Early Help
What is Early Help?
Early help is an approach the school uses: it is not a service.
Our primary aim is to identify needs early and to make sure that appropriate support is put into place. All staff recognise their role in ensuring safeguarding practices for all children at all times. We believe that information sharing and timely effective support can ensure that all children and families get a good start in life. Families need support from a wide range of agencies. We recognise that other agencies will be able to support families based on their specialised work. Therefore, our role is often to signpost families to the resources that will best support their needs. Grange Park Junior School understands their responsibilities and as a school we will carry out our duties in ensuring the effectiveness of Early Help Services for pupils in accordance with the requirements of the Children Act 2004 and within the statutory guidance “Working Together 2015”. In summary, these are to:
- Identify children and their families who would benefit from Early Help
- Ensure signposting of targeted Early Help services to address the assessed needs of a child and family which focuses on activity to significantly improve the outcomes for the child.
- Share information on that provision which is consistent with the child’s welfare and with due regard to confidentiality.
Staff have daily contact with children and their families throughout term time. All staff recognise their role in identifying needs of vulnerable children and their families need for early help.
Our Early Help Approach
1. Hearing what children have to say and using the voice of the child. The school can provide a neutral place where the child feels it is safe to talk. Sensitivity to the child’s conversation is vital. Staff listen carefully to what the child is saying, attune themselves (take on board how the child is feeling), validate that feeling (being alert to the child’s lived experience), contain their feeling (making their distress a survivable experience), and soothing and calming them until they can regulate their own emotions. We treat what the children share with us seriously, and value what they say.
2. Hearing what parents/carers have to say and signposting support agencies. Remember being a parent is hard work and there are no instructions. Sometimes you or your children may need extra support. The school may be able to help you or signpost you and your family to other partner agencies.

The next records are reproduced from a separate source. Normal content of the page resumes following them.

Computed values

Fe7Ir3PdNi3 (space group P4mm) by HISS → average DOS within approximately ±0.4 eV of the Fermi level 0.358 states/eV per atom, degree of spin polarisation around EF -25.10 %
BaAu2GeS2Se2 (space group P21212) by M06-2X → theoretical min. direct gap 3.731 eV
Fe13Ge3 (space group #221), +1.5% [110] uniaxial strain, lateral dimensions fixed by HSEsol → theoretical electronic band gap 0.00 eV
Nb11W (space group #71) by r²SCAN → distance from W to its farthest first-shell neighbor 2.826 angstrom
FeIn2 (space group Fddd), on the lattice of OsIn2 by PBEsol → average DOS within approximately ±0.2 eV of the Fermi level 0.839 states/eV per atom, degree of spin polarisation around EF -53.21 %, largest local spin magnetic moment μ_spin 2.024 Bohr magnetons
CuSiP2 (space group #122) by SG4 → V/N 17.4 Å3/atom
TaFeAgO6 (space group #149) by r²SCAN → net spin moment 0.25 μB per atom
Mn6InGa3Al2 (space group #8) by r²SCAN → average DOS within approximately ±0.4 eV of the Fermi level 0.513 states/eV per atom, degree of spin polarisation around EF -25.40 %, largest local spin magnetic moment μ_spin 3.028 Bohr magnetons
Ba4Fe (space group #221) by HSE06 → E_f 0.27 eV/atom
Mg2CuScS4 (space group I-42m) by r2SCAN-L → E_f -1.43 eV/atom
KBe2BO3F2 (space group #167) by SevenNet-l3i5+D3(BJ) (machine-learned potential) → E_f -2.88 eV/atom
Zn5SeTe4 (space group #8), ε_[001] = +3%, uniaxial by LDA → harmonic average of the effective mass of holes over crystal directions 0.183 m_0, strain energy 5.944 meV atom⁻¹, σ_uniaxial (tensile > 0) 2.411 GPa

3. Using the Early Help Assessment: This starts with an Early Help conversation. As a parent or carer you will chat with the DSL or a member of the school staff about what’s going well and what’s not going well for you and your family, and they will let you know what sort of help is available. This conversation might lead to an Early Help Assessment (EHA). This is how we get a full picture about the whole family. We use it to help you see what is working well and identify the areas you could do with a bit of extra support. It‘s your choice to take part in the assessment and you can choose who else should be involved. Every person and family is different, but an Early Help Assessment (EHA) will:
- Help you see what’s going well and not so well for your family
- Help you and others to see what support you might need
- Create a picture of your family’s circumstances, which can be shared with your permission so you don’t have to repeat yourself to different workers
- Help you to be part of a team of people working together on the same plan to get things going well again.
What happens after the Early Help Assessment?

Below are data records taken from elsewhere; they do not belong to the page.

compound  symmetry  lab value  theory  result
Hf2TiO6 (3 1 1) surface  Pbcn  -  r2SCAN  surface energy 1.31 J/m²
Mg3Nb2O8  C2/m  -  r2SCAN  volume 13.1 Å³ per atom
orthorhombic PbHfO3  Pbam  static permittivity = 120 (powder, dielectric measurement at room temperature)  HSE06  static permittivity 100.5
NaCuZrSe3  Cmcm  -  r2SCAN  net moment 0.00 μB per atom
Computed values

MgIn6Bi2 [#15] by r²SCAN+rVV10 -> plasma energy 4.68 eV, Fermi velocity vF (rms) 7.50 ×10⁵ m/s, resistivity–mean free path product (ρλ) 18.1 ×10⁻¹⁶ Ω m², lowest plasma frequency ωp 4.37 eV, ħω_p (max) 5.13 eV, electrical resistivity times electron mean free path (ρ·λ) for transport along the best axis 15.4 ×10⁻¹⁶ Ω m²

With your permission, people from different organisations working with your family will share information and work together to help support you and your children. This could be school, health visitors, nursery staff, school health, etc. This may then be followed by a ‘Team Around the Family’ meeting. You need to give your consent as your personal information belongs to you.
What is a ‘Team Around the Family’ meeting?
The family and workers involved come together to make a support plan. This is reviewed at regular intervals to ensure that progress is being made for your family and that the right support is in place. At these meetings a ‘lead worker’ is selected- it may be the person the family see most frequently, the one most involved or the most approachable. The lead worker arranges the review meetings and is someone you can speak to at any point about concerns or issues you or your family are facing.